With a little arithmetic, the team finally concluded that over the last two million years the Allgau Mountains grew by about 1,600 feet (500 m) and that the cave climbed more than 4,600 feet (1,400 m).
Finding balance
Mountain ranges are known to undergo a constant interplay between tectonic processes forcing new growth and erosion scraping away old material. But understanding just how these complex factors interact has remained a challenge to scientists.
Further, the last two million years have been dominated by repeat ice ages, accompanied by intense erosion. How could mountains still add altitude while being devoured by glaciers?
"It may sound like a contradiction, but you have to think about it like an iceberg," Meyer said.
Deep glacial valleys can cut deep into mountains. However, just like an iceberg, there is always a constant ratio of stuff above and below. So, in this case, underlying rock probably forced the entire mountain range slightly upward as a moving body of ice cleared away surface material.
Of course, a mountain will not grow forever, Meyer added. At some point it reaches a state of equilibrium where uplift and erosion of mountains counterbalance each other. Whether or not this range has become stable yet is not clear.

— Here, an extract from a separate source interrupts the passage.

Calculated properties

r2SCAN predicts that NiSr7 (space group #15) has an elastic constant C46 of 0.7 GPa. r2SCAN gives stannite Cu2HgGeS4 (space group I-42m) a Ge 4p PDOS per atom integrated over occupied states of 2.2, a S 3p PDOS per atom integrated over occupied states of 4.8 and a centroid of the occupied S 3p PDOS (E_VBM = 0) of -4.14 eV. r2SCAN predicts that OsNaK3O6 (space group #167) has a K 3p PDOS per atom integrated over occupied states of 6.0, a centroid of the occupied K 3p PDOS (E_VBM = 0) of -11.61 eV, an Os 5d PDOS per atom integrated over occupied states of 4.6, a centroid of the occupied Os 5d PDOS (E_VBM = 0) of -5.30 eV, an O 2p PDOS per atom integrated over occupied states of 4.9 and a centroid of the occupied O 2p PDOS (E_VBM = 0) of -1.76 eV. r2SCAN+rVV10 predicts that Sr3Ca2LaTe6 (space group C2/m) has an average volume of strontium atoms by Bader partitioning of 20.4 Å3, an average volume of calcium atoms by Bader partitioning of 15.1 Å3, an average volume of lanthanum atoms by Bader partitioning of 24.6 Å3 and an average volume of tellurium atoms by Bader partitioning of 49.9 Å3. GW (G0W0@r2SCAN) gives AlTaO4 (space group C2/m) a computed smallest valence-to-conduction band separation at the same k-point of 7.05 eV, a Z(VBM) of 0.78, a QP renormalization factor Z_CBM of 0.82, a computed Eg (with SOC) of 6.73 eV and a computed spin-orbit-corrected direct band-gap energy of 7.03 eV. r2SCAN shifted to the HSE06 gap gives NpCr2Li3S6 (space group #12) a RI at 589 nm (vibration direction 32° from a) of 2.67, a RI (λ = 589 nm, ⊥ ab plane) of 2.63 and a refractive index for 589 nm light polarised at an angle of 32° to the b-axis of 3.29. r2SCAN gives PtBa3LiO6 (space group #167) a Ba 5p PDOS per atom integrated over occupied states of 5.8, a Ba 5p-band center vs. EF (occupied states) of -11.22 eV, a Pt 5d PDOS per atom integrated over occupied states of 7.4, a Pt 5d-band center vs. EF (occupied states) of -4.30 eV, an O 2p PDOS per atom integrated over occupied states of 5.2 and an O 2p-band center vs. EF (occupied states) of -2.29 eV. r2SCAN+rVV10 predicts that C3H9Cl2PPt (space group P21/c) has a Pt 5d PDOS per atom integrated over occupied states of 8.7, a centroid of the occupied Pt 5d PDOS (E_VBM = 0) of -1.79 eV, a C 2p PDOS per atom integrated over occupied states of 3.6, a centroid of the occupied C 2p PDOS (E_VBM = 0) of -4.82 eV, a P 3p PDOS per atom integrated over occupied states of 2.7 and a H 1s PDOS per atom integrated over occupied states of 0.6. r2SCAN gives Ti9ScN9 (space group #2) an elastic constant C44 of 166 GPa, an elastic constant C55 of 171 GPa, an elastic constant C66 of 177 GPa, an elastic constant C14 of -3.2 GPa, an elastic constant C15 of -8.1 GPa and an elastic constant C16 of 13.6 GPa. r2SCAN+rVV10 gives Bi4HfYCa2 (space group #10) a real relative permittivity (n² − k²) at 633 nm of 1.4 and an imaginary relative permittivity (2nk) at 633 nm of 10. r2SCAN predicts that Zn2Au4Zr3 (space group #12) has an elastic constant C11 of 197 GPa, an elastic constant C12 of 105 GPa, an elastic constant C13 of 117 GPa, an elastic constant C22 of 264 GPa, an elastic constant C23 of 95.8 GPa and an elastic constant C33 of 177 GPa. r2SCAN gives BiHfGe2O8 (space group I-4m2) (remark: metallic, and in good metals electrons carry most of the heat) a K/μ of 2.42, a speed of longitudinal sound waves of 6.17 km s⁻¹, a transverse acoustic velocity of 3.18 km s⁻¹, a vm of 3.56 km s⁻¹, a Debye temperature θD of 459 K and a minimum lattice thermal conductivity of 1.3 W/mK. r2SCAN+U gives åkermanite-type CoBa2Ge2O7 a linear pressure coefficient of Eg of 7.8 meV/GPa, a computed V(dE_g/dV) of -0.64 eV, a computed logarithmic volume derivative of the minimum direct bandgap of -0.53 eV, a logarithmic volume derivative of the magnetic moment of 0.01 and a bulk modulus under hydrostatic loading of 82.6 GPa. r2SCAN predicts that Ba2Rh3PtSn4 (space group P-4m2) has a volume-specific absorption cross-section σ_abs/V of a small sphere in H₂O (400–700 nm) of 29 μm²/μm³ and a volume-specific absorption cross-section σ_abs/V of a small sphere in H₂O (700–1350 nm) of 6.7 μm²/μm³. r2SCAN+rVV10 shifted to the HSE06 gap gives PuSr2LiSe4 (space group #10) a RI at 589 nm (vibration direction 37° from a) of 2.37, a refractive index (589 nm, 18° from c) of 2.54 and a refractive index for 589 nm light polarised parallel to the b-axis of 2.64. r2SCAN gives NaZn(OH)3 (space group P42bc) an ab-plane effective electron mass of 0.45 mₑ and an electron effective mass along c of 0.46 mₑ.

"Dating old dripstones provides a very unique window into the past that is highly relevant for paleoclimate reconstruction," Meyer said. "There are not many archives with as high of quality and that can be extended as far back in time as these dripstones."
And this window in particular is an interesting and potentially important one, he added, noting that the climate before the start of the recurring ice ages was likely slightly warmer than today.
"With global warming," Meyer said, "we might end up with a climate that is more similar to the climate of two million years ago than what we see today."